Page MenuHomePhabricator

Parsoid output on [[en:Microsoft]] is not valid XML
Closed, ResolvedPublic

Description

Parsoid's output is supposed to be both valid HTML and valid XML. But https://rest.wikimedia.org/en.wikipedia.org/v1/page/html/Microsoft/653066299 is not valid XML, because it contains a comment like <!-- foo--bar --> which is valid HTML but not valid XML.

This breaks https://en.wikipedia.org/wiki/Microsoft?oldid=653066299&veaction=edit in Internet Explorer, because we use an XML parser to work around IE's many attribute normalization bugs.

> $.ajax({ url: 'https://rest.wikimedia.org/en.wikipedia.org/v1/page/html/Microsoft/653066299', dataType: 'text' } ).done( function(text) { window.doc = new DOMParser().parseFromString(text, 'text/xml'); console.log(window.doc); });
Object {readyState: 1, getResponseHeader: function, getAllResponseHeaders: function, setRequestHeader: function, overrideMimeType: function…}

> window.doc.getElementsByTagName('parsererror')[0].innerHTML
"<h3 xmlns="http://www.w3.org/1999/xhtml">This page contains the following errors:</h3><div xmlns="http://www.w3.org/1999/xhtml" style="font-family:monospace;font-size:12px">error on line 102 at column 1469: Comment not terminated 
&lt;!-- Generally we stick to products that are in the cu
</div><h3 xmlns="http://www.w3.org/1999/xhtml">Below is a rendering of the page up to the first error.</h3>"

## Exercise requirements
According to the Phabricator page about Parsoid output, in which browser does the invalid XML break the Microsoft edit page?

## Provided records
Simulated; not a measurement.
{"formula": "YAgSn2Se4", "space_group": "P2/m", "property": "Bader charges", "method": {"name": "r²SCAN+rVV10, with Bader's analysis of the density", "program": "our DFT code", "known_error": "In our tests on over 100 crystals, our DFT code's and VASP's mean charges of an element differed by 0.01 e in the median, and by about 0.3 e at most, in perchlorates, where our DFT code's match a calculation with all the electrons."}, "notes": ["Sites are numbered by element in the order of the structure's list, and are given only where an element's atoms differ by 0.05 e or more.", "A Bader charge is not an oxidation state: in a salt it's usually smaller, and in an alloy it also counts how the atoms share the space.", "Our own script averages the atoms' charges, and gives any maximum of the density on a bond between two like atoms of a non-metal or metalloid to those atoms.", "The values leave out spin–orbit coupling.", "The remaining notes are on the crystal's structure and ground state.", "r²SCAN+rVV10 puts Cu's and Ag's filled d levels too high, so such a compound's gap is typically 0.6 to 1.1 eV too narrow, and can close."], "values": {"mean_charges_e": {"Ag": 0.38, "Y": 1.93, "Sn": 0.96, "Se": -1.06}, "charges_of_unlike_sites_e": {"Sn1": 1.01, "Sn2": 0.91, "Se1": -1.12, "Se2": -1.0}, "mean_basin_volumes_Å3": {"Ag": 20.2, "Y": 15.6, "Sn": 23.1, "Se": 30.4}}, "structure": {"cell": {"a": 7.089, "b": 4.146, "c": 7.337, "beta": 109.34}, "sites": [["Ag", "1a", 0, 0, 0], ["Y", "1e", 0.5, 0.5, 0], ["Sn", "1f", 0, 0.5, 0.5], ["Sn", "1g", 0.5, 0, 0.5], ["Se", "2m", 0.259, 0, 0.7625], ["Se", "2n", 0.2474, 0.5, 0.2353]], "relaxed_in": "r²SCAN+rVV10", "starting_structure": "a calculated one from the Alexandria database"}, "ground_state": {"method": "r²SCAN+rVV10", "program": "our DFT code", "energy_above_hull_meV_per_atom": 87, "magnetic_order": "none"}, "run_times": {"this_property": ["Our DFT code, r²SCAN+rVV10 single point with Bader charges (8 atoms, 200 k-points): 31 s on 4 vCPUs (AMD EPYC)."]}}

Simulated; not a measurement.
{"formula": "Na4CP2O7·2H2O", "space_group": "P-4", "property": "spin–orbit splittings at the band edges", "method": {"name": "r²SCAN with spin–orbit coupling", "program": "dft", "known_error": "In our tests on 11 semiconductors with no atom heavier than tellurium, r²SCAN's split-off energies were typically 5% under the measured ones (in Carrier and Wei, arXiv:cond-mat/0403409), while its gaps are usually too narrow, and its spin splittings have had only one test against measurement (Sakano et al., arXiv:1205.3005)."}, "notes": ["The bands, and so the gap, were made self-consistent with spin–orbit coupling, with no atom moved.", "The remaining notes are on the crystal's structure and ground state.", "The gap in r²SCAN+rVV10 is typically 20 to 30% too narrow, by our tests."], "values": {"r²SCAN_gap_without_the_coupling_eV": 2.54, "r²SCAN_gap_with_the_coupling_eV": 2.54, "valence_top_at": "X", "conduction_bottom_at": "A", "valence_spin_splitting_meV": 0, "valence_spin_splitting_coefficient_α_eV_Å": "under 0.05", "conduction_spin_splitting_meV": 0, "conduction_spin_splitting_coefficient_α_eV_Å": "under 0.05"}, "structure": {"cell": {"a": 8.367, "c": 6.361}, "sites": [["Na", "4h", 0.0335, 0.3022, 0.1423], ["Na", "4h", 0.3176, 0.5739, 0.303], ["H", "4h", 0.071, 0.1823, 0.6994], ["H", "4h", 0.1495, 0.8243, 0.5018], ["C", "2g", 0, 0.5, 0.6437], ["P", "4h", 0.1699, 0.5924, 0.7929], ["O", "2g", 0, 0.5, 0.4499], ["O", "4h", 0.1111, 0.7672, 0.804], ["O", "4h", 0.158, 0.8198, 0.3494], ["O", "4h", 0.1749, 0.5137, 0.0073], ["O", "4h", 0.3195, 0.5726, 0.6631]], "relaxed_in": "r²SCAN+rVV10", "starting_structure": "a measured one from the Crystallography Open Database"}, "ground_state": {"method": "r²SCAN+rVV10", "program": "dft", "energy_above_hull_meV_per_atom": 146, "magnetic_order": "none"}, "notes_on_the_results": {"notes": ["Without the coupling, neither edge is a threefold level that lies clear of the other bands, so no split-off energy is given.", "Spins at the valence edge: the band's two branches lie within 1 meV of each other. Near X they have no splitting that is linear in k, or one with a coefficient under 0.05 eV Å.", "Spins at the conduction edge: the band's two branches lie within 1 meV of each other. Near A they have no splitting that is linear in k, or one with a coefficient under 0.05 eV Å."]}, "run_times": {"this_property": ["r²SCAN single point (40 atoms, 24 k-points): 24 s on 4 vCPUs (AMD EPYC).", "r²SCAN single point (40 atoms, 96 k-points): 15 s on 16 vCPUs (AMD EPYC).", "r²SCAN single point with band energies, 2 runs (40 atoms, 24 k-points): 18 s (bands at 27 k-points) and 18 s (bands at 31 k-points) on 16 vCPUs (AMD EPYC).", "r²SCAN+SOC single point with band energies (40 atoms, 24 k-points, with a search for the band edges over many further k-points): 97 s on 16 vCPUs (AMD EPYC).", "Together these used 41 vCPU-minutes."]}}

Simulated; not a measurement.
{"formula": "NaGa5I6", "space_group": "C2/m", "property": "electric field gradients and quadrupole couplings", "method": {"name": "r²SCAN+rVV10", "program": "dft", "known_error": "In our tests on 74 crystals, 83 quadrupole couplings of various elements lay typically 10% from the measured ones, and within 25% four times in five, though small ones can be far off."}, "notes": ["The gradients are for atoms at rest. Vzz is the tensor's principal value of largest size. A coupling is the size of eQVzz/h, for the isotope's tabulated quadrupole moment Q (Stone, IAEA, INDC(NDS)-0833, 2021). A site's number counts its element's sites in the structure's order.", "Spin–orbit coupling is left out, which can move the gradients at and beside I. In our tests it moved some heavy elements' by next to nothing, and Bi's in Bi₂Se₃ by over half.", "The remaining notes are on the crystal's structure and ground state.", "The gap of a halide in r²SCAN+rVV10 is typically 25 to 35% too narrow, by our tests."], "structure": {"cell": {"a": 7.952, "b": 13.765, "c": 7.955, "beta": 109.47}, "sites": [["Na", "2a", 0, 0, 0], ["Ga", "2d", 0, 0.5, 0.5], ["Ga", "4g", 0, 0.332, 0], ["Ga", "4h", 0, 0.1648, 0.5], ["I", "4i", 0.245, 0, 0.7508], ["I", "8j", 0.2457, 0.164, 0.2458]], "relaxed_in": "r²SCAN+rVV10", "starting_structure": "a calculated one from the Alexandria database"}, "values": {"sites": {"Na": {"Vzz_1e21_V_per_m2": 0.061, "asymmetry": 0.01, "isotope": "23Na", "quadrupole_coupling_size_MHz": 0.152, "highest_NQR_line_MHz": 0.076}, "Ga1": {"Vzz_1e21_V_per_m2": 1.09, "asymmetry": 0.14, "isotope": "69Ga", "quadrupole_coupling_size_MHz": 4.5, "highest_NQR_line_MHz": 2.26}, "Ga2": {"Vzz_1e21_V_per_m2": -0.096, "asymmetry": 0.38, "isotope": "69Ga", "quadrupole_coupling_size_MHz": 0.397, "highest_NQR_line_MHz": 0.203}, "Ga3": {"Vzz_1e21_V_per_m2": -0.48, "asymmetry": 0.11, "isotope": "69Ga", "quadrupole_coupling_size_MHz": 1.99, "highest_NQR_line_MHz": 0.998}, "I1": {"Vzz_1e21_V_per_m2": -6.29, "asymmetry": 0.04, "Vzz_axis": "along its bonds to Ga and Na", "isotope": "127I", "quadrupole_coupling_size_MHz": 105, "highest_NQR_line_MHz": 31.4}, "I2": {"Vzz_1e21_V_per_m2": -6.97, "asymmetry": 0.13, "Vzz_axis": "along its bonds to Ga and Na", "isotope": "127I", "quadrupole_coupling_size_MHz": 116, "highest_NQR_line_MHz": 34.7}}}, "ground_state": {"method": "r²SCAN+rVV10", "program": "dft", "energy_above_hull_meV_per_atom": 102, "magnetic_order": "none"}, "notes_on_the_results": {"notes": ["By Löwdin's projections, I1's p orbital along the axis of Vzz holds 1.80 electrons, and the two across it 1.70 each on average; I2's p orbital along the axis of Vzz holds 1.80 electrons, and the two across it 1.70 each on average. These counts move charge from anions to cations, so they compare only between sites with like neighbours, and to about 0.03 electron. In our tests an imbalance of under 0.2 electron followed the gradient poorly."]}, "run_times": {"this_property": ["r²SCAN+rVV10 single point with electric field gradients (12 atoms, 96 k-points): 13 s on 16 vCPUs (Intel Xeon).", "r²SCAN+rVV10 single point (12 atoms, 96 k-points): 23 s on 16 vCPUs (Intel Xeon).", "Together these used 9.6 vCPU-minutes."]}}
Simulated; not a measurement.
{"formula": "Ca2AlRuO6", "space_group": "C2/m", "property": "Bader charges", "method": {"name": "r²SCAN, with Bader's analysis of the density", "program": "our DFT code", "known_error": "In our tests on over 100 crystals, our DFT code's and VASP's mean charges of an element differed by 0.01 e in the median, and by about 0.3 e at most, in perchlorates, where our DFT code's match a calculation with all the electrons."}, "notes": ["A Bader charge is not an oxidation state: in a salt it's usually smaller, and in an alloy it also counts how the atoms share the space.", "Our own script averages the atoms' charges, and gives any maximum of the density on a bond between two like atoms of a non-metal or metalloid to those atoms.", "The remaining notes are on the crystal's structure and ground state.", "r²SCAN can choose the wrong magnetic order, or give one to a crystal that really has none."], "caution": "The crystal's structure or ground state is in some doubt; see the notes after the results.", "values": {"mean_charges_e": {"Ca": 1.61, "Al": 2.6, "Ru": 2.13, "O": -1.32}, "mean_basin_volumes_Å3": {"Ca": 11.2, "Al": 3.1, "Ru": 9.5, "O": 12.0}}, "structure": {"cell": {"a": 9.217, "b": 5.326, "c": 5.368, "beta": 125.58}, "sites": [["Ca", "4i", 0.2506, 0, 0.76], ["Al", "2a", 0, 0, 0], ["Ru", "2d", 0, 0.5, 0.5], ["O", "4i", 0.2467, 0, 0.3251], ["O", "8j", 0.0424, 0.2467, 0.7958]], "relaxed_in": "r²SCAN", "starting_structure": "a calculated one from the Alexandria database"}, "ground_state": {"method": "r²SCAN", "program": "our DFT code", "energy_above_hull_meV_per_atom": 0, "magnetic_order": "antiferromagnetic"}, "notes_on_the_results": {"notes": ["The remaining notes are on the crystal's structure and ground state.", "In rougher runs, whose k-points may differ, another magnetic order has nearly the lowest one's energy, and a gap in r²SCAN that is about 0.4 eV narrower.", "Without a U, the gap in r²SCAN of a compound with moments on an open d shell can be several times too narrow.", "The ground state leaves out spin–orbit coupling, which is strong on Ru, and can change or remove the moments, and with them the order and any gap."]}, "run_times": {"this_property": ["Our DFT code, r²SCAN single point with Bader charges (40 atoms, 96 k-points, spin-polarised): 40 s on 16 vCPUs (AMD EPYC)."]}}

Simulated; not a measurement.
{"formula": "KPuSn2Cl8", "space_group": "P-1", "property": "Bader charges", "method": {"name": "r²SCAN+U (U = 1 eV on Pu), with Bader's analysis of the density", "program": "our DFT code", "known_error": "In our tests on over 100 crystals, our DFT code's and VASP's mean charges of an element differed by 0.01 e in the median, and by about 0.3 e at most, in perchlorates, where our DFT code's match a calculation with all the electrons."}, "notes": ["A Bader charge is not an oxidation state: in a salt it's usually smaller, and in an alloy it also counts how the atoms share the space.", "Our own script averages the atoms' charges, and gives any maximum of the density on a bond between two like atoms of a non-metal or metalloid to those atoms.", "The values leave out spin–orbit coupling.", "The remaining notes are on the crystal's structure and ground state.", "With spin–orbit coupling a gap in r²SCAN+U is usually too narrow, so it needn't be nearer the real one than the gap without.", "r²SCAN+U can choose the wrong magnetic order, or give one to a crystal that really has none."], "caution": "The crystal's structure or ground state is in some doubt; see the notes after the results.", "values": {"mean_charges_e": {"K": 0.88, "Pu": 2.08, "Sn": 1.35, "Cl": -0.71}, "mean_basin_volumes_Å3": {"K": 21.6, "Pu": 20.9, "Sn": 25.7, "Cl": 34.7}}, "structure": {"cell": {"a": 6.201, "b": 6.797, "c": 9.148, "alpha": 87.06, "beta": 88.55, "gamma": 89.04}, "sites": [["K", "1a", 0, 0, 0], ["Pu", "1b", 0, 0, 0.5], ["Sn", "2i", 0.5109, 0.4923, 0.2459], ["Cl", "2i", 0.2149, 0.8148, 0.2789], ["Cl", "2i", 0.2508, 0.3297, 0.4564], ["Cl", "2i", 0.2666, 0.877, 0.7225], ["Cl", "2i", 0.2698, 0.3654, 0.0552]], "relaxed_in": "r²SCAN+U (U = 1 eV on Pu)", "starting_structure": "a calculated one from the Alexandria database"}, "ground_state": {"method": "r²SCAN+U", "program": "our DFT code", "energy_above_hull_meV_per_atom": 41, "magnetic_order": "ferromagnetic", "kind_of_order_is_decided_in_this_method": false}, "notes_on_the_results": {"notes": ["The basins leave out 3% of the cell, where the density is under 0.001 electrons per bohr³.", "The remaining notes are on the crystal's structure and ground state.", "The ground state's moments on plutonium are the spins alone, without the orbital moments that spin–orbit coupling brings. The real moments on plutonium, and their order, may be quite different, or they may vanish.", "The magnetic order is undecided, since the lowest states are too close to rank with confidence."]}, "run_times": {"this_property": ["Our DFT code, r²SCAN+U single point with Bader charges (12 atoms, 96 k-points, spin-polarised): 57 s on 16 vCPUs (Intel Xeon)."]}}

## Your solution
Internet Explorer